All the songs are rich and perfectly sung, lovingly for “Our Children” and forcefully for “What Kind of Woman?” and, thank God, they are never belted and aren’t amplified to within an inch of their life the way far too many Broadway songs are.  At the center is “Wheels of a Dream,” which Coalhouse sings to Sarah while he is still full of hope for the future.  “Yes, the wheels are turning for us, girl,/And the times are starting to roll./Any man can get where he wants to/If he’s got some fire in his soul./We’ll see justice, Sarah,/And plenty of men/Who will stand up/And give us our due./Oh, Sarah, it’s more than promises./Sarah, it must be true./A country that let’s a man like me/Own a car, raise a child, build a life with you.”

It is also the song the entire cast of 41 comes on stage to sing at the conclusion. 

Linda Cho’s costumes are exquisite, especially Mother’s rich Victorian gowns, like all her family’s clothes in shades of white and cream, representing the privilege and purity of their place at that time.

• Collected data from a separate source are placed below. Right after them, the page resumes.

Relaxed surfaces of Y2Zn17 (R-3m)

Miller indices refer to the conventional cell with roughly a = 8.9 Å, c = 13.0 Å. A slab's termination, or an adsorbate's site, needn't be the most stable one. Unless it was free, the lattice is the bulk crystal's, which may come from another functional.

A (0001) slab (6 Y and 51 Zn atoms), relaxed in r2SCAN with the first 19 atoms held:
57
Lattice="8.8488 0 0 -4.4244 7.6633 0 0 0 27.0206" pbc="T T F"
Zn 0 5.109 11.978
Zn 2.159 1.247 12.68
Zn 6.69 1.247 12.68
Zn 4.424 5.17 12.68
Zn 4.424 0 12.852
Zn -2.212 3.832 12.852
Zn 2.212 3.832 12.852
Zn 0 2.493 13.023
Zn -2.265 6.417 13.023
Zn 2.265 6.417 13.023
Zn 4.424 2.554 13.725
Y 0 0 14.989
Zn 3.117 0.291 15.016
Zn 5.731 0.291 15.016
Zn 1.81 2.554 15.016
Zn 7.038 2.554 15.016
Zn 3.117 4.818 15.016
Zn 5.731 4.818 15.016
Y 0 5.109 15.043
Zn 0 0 7.885
Zn 0 5.109 8.127
Zn 4.424 0.052 8.45
Zn 0 2.53 8.363
Zn 2.257 3.806 8.45
Zn 6.592 3.806 8.45
Zn -2.233 6.398 8.363
Zn 2.233 6.398 8.363
Zn 2.189 1.264 8.642
Zn 6.66 1.264 8.642
Zn 4.424 5.136 8.642
Y 4.424 2.554 10.58
Zn -1.291 2.82 10.683
Zn 1.291 2.82 10.683
Zn -2.628 5.135 10.683
Zn 2.628 5.135 10.683
Zn -1.337 7.371 10.683
Zn 1.337 7.371 10.683
Y 0 0 10.885
Zn 4.424 2.554 16.291
Zn 0 2.621 16.998
Zn -2.155 6.353 16.998
Zn 2.155 6.353 16.998
Zn 2.188 1.263 17.207
Zn 6.661 1.263 17.207
Zn 4.424 5.137 17.207
Zn -2.179 3.851 17.375
Zn 2.179 3.851 17.375
Zn 0 7.625 17.375
Zn 0 0 18.199
Y 0 5.109 19.174
Y 4.424 2.554 19.269
Zn -1.283 2.259 19.463
Zn 1.283 2.259 19.463
Zn -3.109 5.423 19.463
Zn 3.109 5.423 19.463
Zn -1.826 7.645 19.463
Zn 1.826 7.645 19.463

A (0001) slab (6 Y and 51 Zn atoms), relaxed in r2SCAN with the first 23 atoms held:
57
Lattice="8.8488 0 0 -4.4244 7.6633 0 0 0 27.5825" pbc="T T F"
Zn 4.424 2.554 11.276
Zn 0 2.616 11.978
Zn -2.159 6.355 11.978
Zn 2.159 6.355 11.978
Zn 2.212 1.277 12.15
Zn 6.637 1.277 12.15
Zn 4.424 5.109 12.15
Zn -2.159 3.862 12.321
Zn 2.159 3.862 12.321
Zn 0 7.602 12.321
Zn 0 0 13.023
Zn 2.614 0 14.314
Zn 6.235 0 14.314
Zn -1.307 2.264 14.314
Zn 1.307 2.264 14.314
Y 4.424 2.554 14.341
Y 0 5.109 14.287
Zn -3.117 5.399 14.314
Zn 3.117 5.399 14.314
Zn 0 0 15.604
Zn 4.424 0.061 16.306
Zn 2.265 3.801 16.306
Zn 6.584 3.801 16.306
Zn 4.424 2.554 7.37
Zn 2.183 1.26 7.73
Zn 6.666 1.26 7.73
Zn -2.184 3.848 7.718
Zn 2.184 3.848 7.718
Zn 4.424 5.143 7.73
Zn 0 7.631 7.718
Zn 0 2.562 7.998
Zn -2.205 6.382 7.998
Zn 2.205 6.382 7.998
Y 0 0 9.945
Zn 3.134 0.281 9.997
Zn 5.715 0.281 9.997
Zn 1.81 2.573 9.997
Zn 7.039 2.573 9.997
Zn 3.101 4.809 9.997
Zn 5.748 4.809 9.997
Y 0 5.109 9.979
Zn 0 2.554 16.516
Zn -2.212 6.386 16.516
Zn 2.212 6.386 16.516
Zn 2.252 1.3 16.717
Zn 6.597 1.3 16.717
Zn 4.424 5.063 16.717
Zn 0 5.109 17.155
Y 4.424 2.554 18.469
Y 0 0 18.579
Zn -1.315 2.862 18.796
Zn 1.315 2.862 18.796
Zn -2.604 5.094 18.796
Zn 2.604 5.094 18.796
Zn -1.289 7.371 18.796
Zn 1.289 7.371 18.796
Zn 0 5.109 19.601

A (10-11) slab (8 Y and 68 Zn atoms), relaxed in r2SCAN:
76
Lattice="6.6957 0 0 1.6972 13.2835 0 0 0 28.4992" pbc="T T F"
Zn 1.171 6.923 7.913
Zn 2.196 4.832 8.591
Zn 5.963 8.258 8.595
Zn 3.098 11.616 8.629
Zn 5.189 1.575 8.652
Zn 3.491 7.219 8.822
Zn 1.767 9.223 8.774
Zn 2.622 0.552 8.872
Zn 0.867 2.481 8.915
Y 5.636 4.942 8.903
Y 6.428 11.569 8.904
Zn 3.366 2.958 9.784
Zn 4.239 9.638 9.793
Zn 0.091 0.077 10.108
Zn 7.533 6.637 10.53
Zn 4.227 0.754 10.932
Zn 3.408 5.471 10.924
Zn 5.031 7.421 10.928
Zn 6.723 9.329 10.941
Zn 2.131 10.734 10.886
Zn 5.835 2.729 10.986
Zn 1.306 4.06 10.967
Zn 4.293 12.094 10.99
Zn 1.711 1.485 11.528
Zn 2.562 8.172 11.546
Zn 5.867 5.183 12.049
Zn 6.743 11.813 12.035
Zn 5.817 0.964 12.893
Zn 1.704 5.635 12.939
Zn 6.644 7.622 12.939
Zn 2.547 12.276 12.894
Y 3.679 3.227 13.149
Y 4.516 9.878 13.181
Zn 7.073 3.344 13.279
Zn 4.2 6.61 13.263
Zn 7.943 9.973 13.255
Zn 5.058 13.236 13.266
Zn 1.274 1.121 14.222
Zn 2.12 7.762 14.278
Zn 5.89 2.273 15.237
Zn 3.017 5.539 15.22
Zn 6.73 8.93 15.233
Zn 3.845 12.194 15.245
Y 7.272 12.288 15.318
Y 6.412 5.656 15.35
Zn 3.446 1.261 15.56
Zn 1.69 3.248 15.56
Zn 4.273 7.919 15.606
Zn 2.545 9.89 15.605
Zn 4.223 3.7 16.45
Zn 5.044 10.354 16.464
Zn 0.832 0.711 16.953
Zn 1.683 7.398 16.971
Zn 2.089 4.823 17.532
Zn 4.255 6.154 17.513
Zn 7.494 10.072 17.509
Zn 5.059 1.462 17.571
Zn 6.682 3.412 17.575
Zn 5.863 8.129 17.567
Zn 2.961 11.432 17.613
Zn 5.065 12.837 17.558
Zn 2.558 2.246 17.969
Zn 3.304 8.806 18.391
Zn 6.724 5.925 18.715
Zn 7.549 12.529 18.706
Y 4.454 3.941 19.596
Zn 2.528 6.402 19.584
Zn 7.468 8.331 19.627
Y 5.359 10.597 19.595
Zn 6.599 1.664 19.677
Zn 3.324 12.944 19.725
Zn 4.901 7.308 19.847
Zn 4.127 0.625 19.904
Zn 1.199 4.051 19.908
Zn 1.994 10.551 19.87
Zn 2.224 1.96 20.586

A (11-20) slab (6 Y and 51 Zn atoms), relaxed in r2SCAN with the first 19 atoms held:
57
Lattice="6.6957 0 0 1.6972 9.907 0 0 0 27.2662" pbc="T T F"
Zn 2.576 3.49 12.074
Zn 5.817 6.417 12.074
Zn 0 0 12.578
Zn 2.508 0.937 12.926
Zn 5.885 8.97 12.926
Zn 0.424 2.477 12.98
Zn 5.037 4.017 13.033
Zn 3.356 5.89 13.033
Zn 1.273 7.43 12.98
Zn 0.849 4.954 13.381
Zn 4.968 1.463 13.885
Zn 3.425 8.444 13.885
Zn 3.348 0 15.192
Zn 0.834 0.985 15.192
Y 2.815 3.323 15.192
Zn 6.21 3.473 15.192
Zn 2.183 6.434 15.192
Y 5.578 6.584 15.192
Zn 7.559 8.922 15.192
Zn 4.753 1.609 7.948
Zn 3.64 8.298 7.948
Zn 0.849 4.954 8.402
Zn 7.063 2.484 8.517
Zn 5.15 4.086 8.47
Zn 3.243 5.821 8.47
Zn 1.33 7.423 8.517
Zn 2.407 0.816 8.557
Zn 5.986 9.091 8.557
Zn 0 0 8.856
Zn 2.749 3.321 9.033
Zn 5.644 6.586 9.033
Zn 1.323 1.505 10.738
Zn 4.196 4.954 10.709
Zn 7.07 8.402 10.738
Zn 6.707 3.962 10.846
Zn 1.686 5.945 10.846
Y 4.712 1.625 10.88
Y 3.681 8.282 10.88
Zn 4.963 1.45 16.477
Zn 3.43 8.457 16.477
Zn 0.849 4.954 17.038
Zn 0.457 2.475 17.334
Zn 7.936 7.432 17.334
Zn 4.981 3.99 17.359
Zn 3.412 5.917 17.359
Zn 2.51 0.957 17.541
Zn 5.883 8.95 17.541
Zn 0 0 17.803
Zn 2.497 3.526 18.574
Zn 5.896 6.381 18.574
Y 4.742 1.597 19.472
Zn 6.664 3.944 19.545
Zn 1.729 5.963 19.545
Y 3.651 8.31 19.472
Zn 1.175 1.539 19.712
Zn 4.196 4.954 19.737
Zn 7.218 8.368 19.712

A (01-12) slab (6 Y and 51 Zn atoms), relaxed in r2SCAN with the first 19 atoms held:
57
Lattice="6.6957 0 0 0 8.8488 0 0 0 29.2238" pbc="T T F"
Zn 1.651 0 12.604
Zn 4.998 2.614 12.604
Zn 4.998 6.235 12.604
Zn 2.491 2.265 13.54
Zn 2.491 6.584 13.54
Zn 4.164 0 13.588
Zn 0.03 1.307 14.067
Zn 3.664 4.424 14.084
Zn 0.03 7.542 14.067
Y 0.269 4.424 14.234
Zn 4.574 2.212 15.08
Zn 4.574 6.637 15.08
Y 2.183 0 15.926
Zn 5.485 0 16.076
Zn 2.423 3.117 16.094
Zn 2.423 5.731 16.094
Zn 6.658 2.159 16.62
Zn 4.984 4.424 16.572
Zn 6.658 6.69 16.62
Zn 5.861 1.351 7.718
Zn 5.861 7.497 7.718
Zn 2.772 4.424 7.942
Zn 3.236 2.171 8.636
Zn 5.193 4.424 8.564
Zn 3.236 6.677 8.636
Zn 0.793 3.09 8.747
Zn 0.793 5.759 8.747
Zn 4.251 0 9.145
Y 1.163 0 9.39
Zn 5.411 2.235 10.1
Zn 5.411 6.614 10.1
Y 3.019 4.424 11.062
Zn 6.38 4.424 11.058
Zn 3.286 1.327 11.196
Zn 3.286 7.522 11.196
Zn 5.815 0 11.601
Zn 0.821 2.266 11.61
Zn 0.821 6.583 11.61
Zn 0.808 4.424 17.521
Zn 4.122 1.785 17.621
Zn 4.122 7.064 17.621
Zn 1.66 2.204 18.532
Zn 1.66 6.645 18.532
Zn 3.336 4.424 18.562
Zn 5.834 3.131 18.946
Zn 5.834 5.718 18.946
Zn 2.753 0 19.004
Y 6.152 0 19.14
Zn 3.693 2.348 20.288
Zn 3.693 6.5 20.288
Y 1.304 4.424 20.786
Zn 1.587 1.282 21.098
Zn 4.91 4.424 21.144
Zn 1.587 7.567 21.098
Zn 4.077 0 21.291
Zn 5.967 2.09 21.423
Zn 5.967 6.758 21.423

A (01-11) slab (10 Y and 85 Zn atoms), relaxed in r2SCAN with the first 26 atoms held:
95
Lattice="8.8488 0 0 -4.4244 15.0771 0 0 0 26.1593" pbc="T T F"
Zn -1.307 6.009 11.2
Zn 1.307 6.009 11.2
Zn 0 12.293 11.606
Zn 4.424 12.929 11.91
Zn 0 8.02 12.05
Zn 4.424 3.111 12.19
Zn 0 3.746 12.494
Zn -1.307 10.031 12.899
Zn 1.307 10.031 12.899
Zn 2.265 2.182 13.089
Zn 6.584 2.182 13.089
Zn 2.614 4.858 13.15
Zn 6.235 4.858 13.15
Y 4.424 9.86 13.136
Zn -2.212 12.396 13.15
Zn 2.212 12.396 13.15
Zn 2.265 7.534 13.211
Zn 6.584 7.534 13.211
Y 0 14.933 13.163
Zn -3.117 14.762 13.4
Zn 3.117 14.762 13.4
Zn 0 5.969 13.806
Zn 4.424 6.605 14.11
Zn 0 1.696 14.25
Zn 0 11.864 14.39
Zn 4.424 12.5 14.694
Zn 0.001 0.737 8.024
Zn 4.425 5.65 8.067
Zn 4.424 1.244 8.317
Zn 3.009 7.645 8.504
Zn 5.842 7.644 8.505
Zn 2.071 2.338 8.612
Zn 6.779 2.338 8.612
Zn -2.093 9.948 8.607
Zn 2.097 9.949 8.605
Zn -2.217 14.817 8.568
Zn 2.218 14.817 8.568
Zn 2.124 5.164 8.795
Zn 6.725 5.164 8.794
Y 0.003 7.426 8.831
Zn 0.001 3.875 8.924
Zn -1.335 12.312 8.934
Zn 1.338 12.313 8.931
Y 4.425 12.561 8.881
Zn 4.425 3.527 9.4
Zn 4.426 9.458 9.791
Zn 0.001 14.275 9.88
Zn 0.002 10.118 10.22
Zn 3.101 1.231 10.79
Zn 5.749 1.231 10.789
Zn 2.106 3.614 10.877
Zn 6.743 3.615 10.877
Zn -2.265 8.545 10.89
Zn 2.268 8.546 10.891
Zn 2.636 11.149 10.917
Zn -2.635 11.15 10.917
Y 0 1.131 10.997
Zn -2.294 13.876 10.984
Zn 2.293 13.875 10.985
Y 4.424 6.215 11.065
Zn 1.29 3.729 15.103
Zn 7.558 3.73 15.103
Y 4.424 3.5 15.297
Y -0.001 8.565 15.319
Zn -2.129 10.914 15.315
Zn 2.13 10.915 15.315
Zn 2.251 1.171 15.404
Zn 6.595 1.17 15.401
Zn 2.153 6.088 15.43
Zn 6.695 6.089 15.43
Zn -1.776 13.644 15.388
Zn 1.774 13.645 15.389
Zn 3.097 8.487 15.502
Zn 5.752 8.488 15.5
Zn 4.424 14.687 16.112
Zn 4.424 10.503 16.435
Zn 4.423 0.283 16.528
Zn 4.423 6.057 17.024
Zn 0 5.659 17.201
Y 0 12.228 17.425
Zn -3.087 12.479 17.357
Zn 3.088 12.481 17.355
Y -0.001 2.341 17.479
Zn 2.282 4.532 17.52
Zn 6.568 4.533 17.518
Zn 3.059 2.153 17.746
Zn 5.788 2.154 17.746
Zn -2.043 7.324 17.671
Zn 2.044 7.323 17.673
Zn -2.2 9.936 17.704
Zn 2.2 9.936 17.704
Zn -2.319 14.873 17.692
Zn 2.318 14.874 17.691
Zn 4.425 8.405 17.965
Zn 0 8.966 18.276

A (12-32) slab (8 Y and 68 Zn atoms), relaxed in r2SCAN with the first 30 atoms held:
76
Lattice="10.0514 0 0 1.1306 11.0388 0 0 0 25.6813" pbc="T T F"
Zn 6.156 9.588 10.877
Zn 3.643 9.266 11.117
Zn 8.669 9.266 11.117
Zn 1.131 8.943 11.358
Y 3.751 1.323 11.569
Zn 9.497 6.855 11.586
Zn 7.307 5.279 11.659
Zn 4.81 4.293 11.94
Zn 9.835 4.378 11.876
Zn 5.045 7.1 11.914
Zn 8.901 0.118 12.139
Zn 0.565 1.973 12.44
Zn 2.281 3.828 12.741
Zn 7.503 10.691 12.94
Zn 7.268 7.884 12.966
Zn 2.477 10.606 13.004
Zn 5.006 9.705 13.221
Y 7.431 2.622 13.311
Zn 2.815 8.129 13.294
Zn 1.131 6.041 13.522
Zn 3.643 5.719 13.763
Zn 8.669 5.719 13.763
Zn 6.156 5.397 14.003
Zn 4.472 3.309 14.231
Y 9.907 8.816 14.214
Zn 2.281 1.732 14.304
Zn 4.81 0.832 14.521
Zn 9.835 0.747 14.585
Zn 10.071 3.553 14.559
Zn 5.006 7.61 14.784
Zn 6.447 6.457 7.69
Zn 6.101 3.92 7.847
Zn 3.828 5.744 7.895
Zn 1.327 6.549 7.924
Zn 1.71 4.114 7.988
Zn 7.56 1.762 8.239
Y 7.384 9.698 8.176
Zn 10.1 2.063 8.257
Zn 2.552 1.715 8.511
Zn 5.082 1.45 8.572
Zn 4.761 8.015 8.868
Zn 4.541 10.483 8.926
Y 8.812 4.881 8.961
Zn 2.21 8.879 8.96
Zn 9.789 7.991 9.117
Zn 10.07 10.645 9.169
Zn 3.888 3.639 9.435
Zn 5.451 5.617 9.903
Zn 7.319 7.362 10.045
Zn 1.103 0.343 10.23
Zn 1.408 3.2 10.346
Zn 6.373 3.095 10.379
Zn 8.876 2.196 10.538
Zn 6.72 0.624 10.59
Y 2.42 6.184 10.704
Zn 6.806 9.407 15.044
Zn 7.339 0.296 15.467
Zn 2.393 7.14 15.508
Zn 2.307 4.208 15.624
Zn 7.335 7.001 15.866
Y 3.521 10.135 15.924
Zn 7.764 4.536 16.014
Zn 6.11 2.506 16.28
Zn 9.768 6.495 16.283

All the performances are stirring, although my friend and I had some trouble understanding the words in Sarah’s songs.  I felt Lewis was rushing them and her volume was too high.  But that’s one small complaint in an otherwise perfect production, which played to one of the most enthusiastic and appreciative audiences I have experienced in a long time.  It’s early in the 2025-26 season but I feel I have already seen the best show of the year.